Initial results concerning non-ideal effects in a both shock-free and shocked supersonic diffuser have been presented here. In the shock-free case, integration of the linearised equations revealed a different redistribution of the inlet density perturbation across the primitive variables in the vdW case compared to the ideal gas case allowing for a stronger pressure perturbation at the outlet of the nozzle at large wavelengths (compared to the nozzle length). This illustrates that the expansion through the nozzle itself, for a change of equation of state, is a first means of redistribution of the initial inlet perturbation across the primitive variables when compared to an ideal gas. For the case of shocked flow, the shock chosen in Sect. 3.2 further illustrates the importance of the equation of state in the redistribution of incoming primitive variable perturbations as the density perturbation is selectively amplified through this shock. Furthermore, for the conditions chosen in Sect. 3.2, the shock displacement is, over most of the wavelength range, an order of magnitude greater in the vdW case than in the ideal gas case.

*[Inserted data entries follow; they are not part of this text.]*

First-principles data

* Mg(ClO4)2·2H2O (C2/m): r2SCAN+rVV10 (remark: has imaginary modes) minimum phonon frequency (negative if imaginary) -61 cm^-1, highest phonon frequency ω_max 3812 cm^-1, highest zone-centre LO frequency 3811 cm^-1
* FeGeAsO (P4/nmm): r2SCAN+rVV10 (remark: has imaginary modes) minimum phonon frequency (negative if imaginary) -57 cm^-1, highest phonon frequency ω_max 502 cm^-1
* tetragonal Ba3Bi2O7 (I4/mmm, #139): r²SCAN (remark: has imaginary modes) minimum phonon frequency (negative if imaginary) -398 cm^-1
* monoclinic LaCuSnS3 (P21/m, #11): r²SCAN (remark: has imaginary modes) minimum phonon frequency (negative if imaginary) -16 cm^-1, highest phonon frequency ω_max 305 cm^-1, highest zone-centre LO frequency 305 cm^-1
* monoclinic TaS5 (P21/m, #11): r2SCAN+rVV10 (remark: has imaginary modes) minimum phonon frequency (negative if imaginary) -86 cm^-1, highest phonon frequency ω_max 533 cm^-1
* brannerite-type copper(II) metavanadate (C2/m, #12): r²SCAN (remark: has imaginary modes) minimum phonon frequency (negative if imaginary) -54 cm^-1, highest phonon frequency ω_max 960 cm^-1, highest zone-centre LO frequency 960 cm^-1
* orthorhombic Bi(SO4)F (Pnma, #62): r²SCAN (remark: has imaginary modes) minimum phonon frequency (negative if imaginary) -33 cm^-1, highest phonon frequency ω_max 1250 cm^-1, highest zone-centre LO frequency 1250 cm^-1
* hexagonal barium monoaluminate (P6322, #182): r²SCAN (remark: has imaginary modes) minimum phonon frequency (negative if imaginary) -62 cm^-1, highest phonon frequency ω_max 981 cm^-1, highest zone-centre LO frequency 981 cm^-1
* triclinic CuCoP2O7 (P1, #1): r2SCAN+U (remark: has imaginary modes) minimum phonon frequency (negative if imaginary) -51 cm^-1, highest phonon frequency ω_max 1210 cm^-1, highest zone-centre LO frequency 1210 cm^-1
* orthorhombic Ba2AlSnS5 (Cmc21, #36): r2SCAN+rVV10 (remark: has imaginary modes) minimum phonon frequency (negative if imaginary) -119 cm^-1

Such an increase in the displacement could lead to greater aerothermal loads on the divergent (e.g. in the case of shocks between turbine blades operating in a comparable region of (p-\(\vartheta \))-space such as those of [6]). The impact of the outlet condition and possible upstream propagating acoustic waves have yet to be explored. For the latter, a possible resonance (or anti-resonance) of the shock displacement could be achieved by tuning the phase of an imposed upstream propagating acoustic forcing at the outlet.